Who can apply and what are the provisions?

There are three different situations and tests depending on the type of the applicant.

Firstly, in general any person may apply for an emergency protection order under s44(1)(a) but the court may only grant the order under this ground if it is satisfied that there is reasonable cause to believe that the child is likely to suffer significant harm if either: 
  • He is not removed to accommodation provided by or on behalf of the applicant; or

  • He does not remain in the place where he is being accommodated. 

Secondly, a local authority may rely on ground (a) as above or may use an alternative rout under s44(1)(b):
  • Inquiries are being made with respect to the child under s47(1)(b); and

  • Those inquiries are being frustrated by access to the child being unreasonably denied to a person authorised to seek access and the applicant has reasonable cause to believe that access to the child is required as a matter of urgency 

Thirdly, an authorised person (at this moment the provisions only apply to the NSPCC) may apply on the ground set out in s44(1)(c) if he can show that:
  • He has reasonable ground to believe that a child is suffering, or is likely to suffer, significant harm

  • He is making inquiries with respect to the child’s welfare

  • Those inquiries are being frustrated by access to the child being unreasonably refused to a person authorised to seek access and the applicant has reasonable cause to believe that access to the child is required as a matter of urgency 

The terms harm and significant appear on number of occasions in respect of EPOs. For the purposes of those orders harm means ill-treatment or the impairment of health and development and even though significant has not itself been defined, the judicial guidance provides that it is not to be equated with substantial. 

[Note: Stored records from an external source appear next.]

gaseous As(vinyl)2, name: divinylarsenic / ωB97X-D3(BJ) / zero-point vibrational energy: 2.301 eV
Ir (space group Fm-3m), Bi on Ir's site at the 1/2⟨110⟩ edge dislocation, Burgers vector 1/2⟨110⟩, line along ⟨112⟩, glide plane (111), one defect per 9.4 Å of line / PBEsol (remark: the same calculation in r2SCAN missed its lab check in other metals) / binding energy to the dislocation (positive = attractive): 2.50 eV
beta-Si3N4 (space group P63/m), P on Si's site next to interstitial H, charge 0, Cs symmetry, local vibrational mode: the 2nd highest of 3 / HSE06 at r2SCAN's lattice (remark: may lie within the host's longitudinal optical band) / mode frequency (harmonic): 1164 cm-1
monoclinic HfO2 (space group P21/c), N on O's site next to interstitial H, in its lowest form at each charge / DD-r2SCAN (remark: not checked against measurements) / charge-state transition level (2+/0) referenced to the VBM: 1.94 eV / pressure coefficient of ε(+2/0) − E_V: -4 meV/GPa / d[E_C − ε(+2/0)]/dP: 12 meV/GPa
the gas-phase dissociative ionization e⁻ + nBuOH → CH2CH2OH⁺ (rearranged) + C2H5 + 2 e⁻, parent molecule: 1-butanol / ωB97M-V//ωB97X-D3(BJ) / thermochemical reaction threshold ΔE(0 K): 10.02 eV
amorphous In-Zn-O with In:Zn = 1:2, O atom (bonded to 1 In and 3 Zn at 1.94 to 2.14 Å) (the lower in coupling of 2 such), pristine, quenched model 2 / LAK on r2SCAN geometries (remark: such values missed their lab check; a learned potential made the glass) / ¹⁷O quadrupolar coupling constant C_Q: 2.75 MHz
O dangling bond (back-bonded to two Al atoms) with added H near the amorphous Al₂O₃/monolayer MoS₂ interface, in the amorphous Al₂O₃, 1.8 Å away from interface 1 / HSE06+D3(BJ) (remark: one site in one model; shallow levels aren't counted; a lower structure may be missing) / most stable charge state from VBM to CBM of ML MoS₂: 0.00 e
Zn and Hf co-doped wurtzite AlN (8.33% and 8.33% of cation sites, respectively), cell and ions relaxed to zero stress, one Al₄₀Zn₄Hf₄N₄₈ SQS cell, single ferroelectric domain / PBEsol (remark: not checked against measurements) / piezoelectric coefficient e33: 1.85 C m⁻² / piezoelectric coefficient e31: -0.70 C m⁻² / piezoelectric coefficient e15: -0.33 C m⁻² / substrate-clamped piezoelectric coefficient (e31,f): -1.42 C m⁻²
N on O's site in amorphous InGaZnO4 (cooled at 270 K/ps), at an O site originally bonded to Ga at 1.87 Å, Ga at 1.92 Å, In at 2.18 Å, Zn at 2.22 Å / r2SCAN (remark: a learned potential made the glass; not checked against measurements, and a related check on crystals missed; a single hole may be bound too weakly; one site in one model; may include the glass's own relaxation) / effective U parameter (correlation energy): 0.24 eV
α-quartz silicon(IV) oxide (space group P3₂21), fluorine substitutional on oxygen, most stable geometry for each charge state / r2SCAN (remark: not checked against measurements) / relaxation volume in charge state -1 with the Fermi level at the valence band maximum: 0.9 Å3 / ΔV_rel (q = -1, E_F = E_C): -14.0 Å3 / strain derivative of the defect formation energy, dE_f/dε, for biaxial tension in the (001) plane, q = -1, E_F at the VBM: -19 meV/% / strain derivative of the defect formation energy for uniaxial stress along [100] (tensile strain positive), charge state -1, E_F at the VBM, minimum over defect orientations: -19 meV/% / formation energy change per unit tensile strain under [100] uniaxial stress, highest value over orientations, q = -1, E_F at the valence band maximum: 4 meV/%
diamond cubic Si (space group Fd-3m), interstitial W, charge +1, spin 1/2, about C3v symmetry, nucleus: Si with 4 Si at 2.34 to 2.38 Å and 1 W at 2.50 Å, 2.5 Å from the atom with the most spin / PBEsol on HSE06 geometries (remark: sensitive to the k-mesh; rough, as it's sensitive to the k-mesh; the isotropic part lacks core polarization) / isotropic hyperfine constant a(²⁹Si): 6.13 MHz / axial spin-dipolar term b of the ²⁹Si A-tensor (A∥ = a_iso + 2b): -1.03 MHz
Mo(110), with half a layer of O in threefold hollows (2×1), C atom (in C2H5Zn; bonded to 2 H, C and Zn) of reacted ZnEt2 (split into C2H5Zn (on Mo) and C2H5 (on Mo)), coverage 0.89 per nm² / r2SCAN on r2SCAN+rVV10 geometries (remark: other products may be lower) / Bader atomic charge q(C) in the electronic ground state: -0.29 e / net Bader charge of the core-ionized carbon atom, core-hole charge included: -1.12 e / Bader electrons gained by the adsorbate upon core-hole creation (overestimates the charge transfer): 0.65
the reaction Ru(C6H6)(tmm)* + O* → Ru(tmm)* + cyclo[CH(O)CHCHCHCHCH]* on Ru(0001), tmm: trimethylenemethane / optB88-vdW//rev-vdW-DF2 (remark: this method puts whole depositions too far uphill) / reaction energy relative to isolated adsorbed species, without coadsorbate interactions: -1.31 eV
gas-phase electron-impact dissociative ionization e + SbF₂Br → SbFBr⁺ + F + 2e / ωB97M-V//ωB97X-D3(BJ) (remark: not checked against measurements) / thermochemical reaction threshold ΔE(0 K): 13.07 eV
gas-phase reaction ReEt(CO)5 → Re(CO)5 + Et / a collision-limit estimate on PBE0-D3(BJ) (remark: not checked against measurements) / log10 of an upper bound on the high-pressure rate constant in s⁻¹ at 200 °C: -2.8 / log10 of an upper bound on the high-pressure rate constant in s⁻¹ at 300 °C: 1.1 / log10 of an upper bound on the high-pressure rate constant in s⁻¹ at 400 °C: 3.8
wurtzite GaN (space group P63mc), Ge on N's site, net spin 2 μB at charge +3 and 3 μB at charge +2 / HSE06 (remark: one charge is never the lowest (negative U); the same atoms are lower as another defect; the spin is unsure) / mass-weighted structural difference ΔQ = (Σ m_i ΔR_i²)^½ between charge states +3 and +2: 8.03 amu^½ Å / maximum ionic displacement between the +3 and +2 charge states: 0.68 Å
interstitial O near the a-Al₂O₃/a-InGa₃Zn₂O₈ interface, 2.9 Å from interface 2 in a-Al₂O₃, bonded to 2 O for q = +2 and to 3 Al for q = -2 / HSE06 (remark: one site in one model) / net spin moment, q = -2: 0.00 μB / distance from the O atom to its nearest bonded neighbor, Al, in the -2 charge state: 1.801 Å / IAO partial charge on O (charge state -2): -0.94 e
ruthenium monoaluminide (space group Pm3̄m), [11̄0] step on the (110) surface, unreconstructed single-layer step, vicinal (4 4 1̄) surface, terrace width 11.9 Å, second most stable edge termination in PBEsol at mid-range chemical potentials, lowest-coordinated atom Ru (CN 7), deficit of 0.5 Al atoms per period relative to bulk and terraces / RPBE on rescaled PBEsol geometries (remark: the same calculation in r2SCAN+rVV10 missed its lab check) / formation energy per step period at the center of the chemical potential range bounded by the pure elements: 1412 meV / ledge energy per unit length at the centre of the chemical potential window set by the pure elements: 330.6 meV/Å / step energy per repeat unit under Ru-rich conditions (Δμ_Ru = 0 relative to elemental Ru): 1098 meV / step energy per repeat unit under Al-rich conditions (Δμ_Al = 0 relative to elemental Al): 1727 meV
O at the Σ13 (510)[001] symmetric tilt grain boundary in fcc Cu, one solute atom per 0.98 nm² / RPBE (remark: the same calculation in r2SCAN missed its lab check) / segregation energy at the most stable site, relative to an interstitial site in bulk Cu (negative = favorable segregation): -1.13 eV
S substituting for Si at the coincidence interface of C54 TiSi2(001) with Ru(0001), 0.79 nm² of interface per impurity atom, 1:3 surface cell coincidence, in-plane misorientation 29.9°, Ru slab strained by 2% and 1.4%, a axis shortest and c axis longest / PBEsol (remark: the same calculation in r2SCAN missed its lab check; an idealized interface, with no sites tried inside the Ru; the conductor would break within itself first) / Rice-Wang embrittlement energy per solute atom, signed negative for embrittlers and positive for cohesion enhancers, solute ending up on the TiSi₂ fracture surface: -0.88 eV
reaction cyclo[C(CCH2)CCHCHCH]* → cyclo[CCCHCHCH]* + CH2C* on Ru/Si-terminated CsCl-type RuSi(110) / rev-vdW-DF2 (remark: this method missed its lab check) / transition-state energy relative to the adsorbed reactant: 1.66 eV
the reaction SiHCl2* → SiHCl* + Cl* on Si-terminated C54-TiSi2(111) / RPBE//rev-vdW-DF2 (remark: not checked against measurements) / reaction energy relative to isolated adsorbed species, without coadsorbate interactions: -0.09 eV
TiAlN2 (space group I41/amd), Au on Ti's site, an ordered alloy / r2SCAN (remark: not checked against measurements) / Au impurity formation energy, referenced to bulk Au and bulk Ti: 8.34 eV
gaseous cyclohexene / CCSD(T)//ωB97X-D3(BJ) / vertical IP: 9.27 eV / adiabatic ionization energy: 8.92 eV
SiBr₄ crystal, molecular crystal, space group P21/c, Z = 4 in the primitive cell / r2SCAN-D4//rev-vdW-DF2 (remark: the same calculation in rev-vdW-DF2 missed its lab check on differences between like compounds; melting and decomposition are ignored) / log10 of the vapor pressure in Pa at -50 °C: 2.1 / log10 of the vapor pressure in Pa at 0 °C: 4.1 / log10 of the vapor pressure in Pa at 25 °C: 4.9 / log10 of the vapor pressure in Pa at 50 °C: 5.5 / T_sub at a vapor pressure of 1 Torr: 224 K
the reaction Hf(N(CH3)2)2(NH)* + H* → Hf(N(CH3)2)(NH)* + HN(CH3)2* on Hf/N-terminated HfN(100) / harmonic transition-state theory on rev-vdW-DF2 (remark: this method missed its lab check on barriers; the program warned about an electronic state; the saddle is only one stage's, and another may be higher; DFT didn't follow the whole path) / log10 of the site-normalized forward rate constant in s⁻¹ at unit coverages, 200 °C: -11.4 / log10 of the site-normalized forward rate constant in s⁻¹ at unit coverages, 300 °C: -6.8 / log10 of the site-normalized forward rate constant in s⁻¹ at unit coverages, 400 °C: -3.6 / log10 of the reverse reaction rate per site in s⁻¹ at unit coverages and 300 °C: 2.3
the reaction RhCp(CO)2(g) + 23/12 O2(g) → Rh(s) + 2/3 CpH(g) + 5/3 CO2(g) + 2 CO(g) + 1/2 H2O(g) / optB88-vdW//rev-vdW-DF2 (remark: this method missed its lab check, putting depositions too far uphill) / electronic contribution to the reaction energy: -6.75 eV / reaction free energy at 200 °C with each gas at 1 bar: -8.03 eV / reaction free energy at 300 °C with each gas at 1 bar: -8.29 eV / reaction free energy at 400 °C with each gas at 1 bar: -8.54 eV
a shorted capacitor of tetragonal (P4mm) PbTiO3 (001) between SrO-ended SrRuO3(001) electrodes, 17 cation planes thick, ending in TiO2, cubic perovskite SrRuO3 strained to fit the film, abrupt single-domain model, with Al in place of all the outermost cations at its top interface, polarized toward the top interface, reached by spontaneous reversal from the opposite polarity, at the interface that the polarization points away from / r2SCAN+rVV10 (remark: not checked against measurements; the film reconstructed here) / number of contacts per unit area between film Ti and electrode O atoms: 6.6 per nm² / shortest Ti(film)–O(electrode) distance: 2.29 Å / mean interfacial bond length between film Ti and electrode O: 2.29 Å / number of contacts per unit area between film O and electrode Sr atoms: 26.6 per nm² / shortest O(film)–Sr(electrode) distance: 2.55 Å / mean interfacial bond length between film O and electrode Sr: 2.55 Å
gaseous TiEt(NMe2)3 / PBE0-D3(BJ) / interatomic distance between the central titanium atom and the carbon atom of the ligand: 2.112 Å / interatomic distance between the central titanium atom and the nitrogen atom of the ligand: 1.889 Å / intrinsic atomic orbital (IAO) charge of the central Ti atom: 1.31 e / Bader charge of the central Ti atom: 2.05 e
amorphous Al2O3 with 7.2 OH per nm², reaction O-H* + MoOCl4 → O-MoOCl3* + HCl at a full inhibitor layer of aniline (bound by aniline + OH* → C6H6N* + H2O; 4.5 per nm²), 1.11 nm² cell, gas at 10 Pa / transition-state theory on optB88-vdW//r2SCAN+rVV10 (remark: not checked against measurements; from a constrained structure, not a true saddle; one patch of a glass that a learned potential made; the adsorbed precursor is ionized, so this holds only at about one per cell; the slab has a lower form; with estimated vibrations) / common logarithm of the net per-site reaction rate in s⁻¹ at 250 °C, competition from other reactions ignored: -24.6 / common logarithm of the net per-site reaction rate in s⁻¹ at 400 °C, competition from other reactions ignored: -19.2 / common logarithm of the net per-site reaction rate in s⁻¹ at 550 °C, competition from other reactions ignored: -15.8
amorphous In-Ga-O with In:Ga = 1:1, O atom (bonded to 1 In and 2 Ga; 3.73 Å from the defect) at interstitial H (charge -1; as a hydroxyl; nearest metals Ga at 2.3 Å, In at 2.5 Å, In at 2.8 Å, In at 3.1 Å and In at 3.4 Å) / HSE06 on r2SCAN geometries (remark: such values missed their lab check; a learned potential made the glass; metals trap two of the electrons, and in HSE06 such forms are almost never as stable as charge +1; includes a lasting rearrangement of the glass) / ¹⁷O quadrupolar coupling constant C_Q: 6.48 MHz
HfF₄ (100), reaction Hf(CH3)4* → Hf vacancy + Hf(CH3)4(g) at a top Hf atom (originally bonded to 6 F), A = 1.52 nm² per surface cell / RPBE//r2SCAN+rVV10 (remark: not checked against measurements) / desorption energy (E_des) of the etch product: -1.20 eV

What factors is the court to consider prior making the order?

The court must be satisfied that one of the grounds in section 44(1) as above is satisfied. Secondly, the court must be of the opinion that the child’s welfare requires that the order be made. It is important to note that the welfare of the child is a paramount consideration in respect of EPOs. Thirdly, the court must be satisfied that the making of the order will be better for the child than making no order, which is also known as the no order principle.

What is the duration of an EPO?

  • An EPO may have effect in the first instance for a maximum of 8 days. The relevant period also includes any period when the child is in police protection.

  • In specific circumstances, the court may extend the period of up to 7 days. This power can only be exercised if the applicant has parental responsibility for the child as a result of the emergency protection order and is entitled to apply for a care order with respect to the child – i.e. local authorities and NSPCC.

  • The extension should only be granted if the court has reasonable cause to believe that the child is likely to suffer significant harm if the order is not extended.

  • Therefore, the total amount for an emergency protection order is up to 15 days.  

  • An applicant local authority could be expected to make a decision on whether to apply for a care or supervision order within that time and file the application as soon as practicable.

  • A party may apply to discharge an EPO only if he was not present when it was initially made. Therefore, a party can be present to oppose the making or the order or apply for it to be discharged but not both. An application to discharge an EPO can be made immediately after the order was made. However, such cannot be heard before 72 hours have elapsed from the time of the order. 

  • Further, there is no right to appeal regarding any decision to make, refuse to make or discharge an EPO. The only method of review currently available would be judicial review if there are grounds to support it.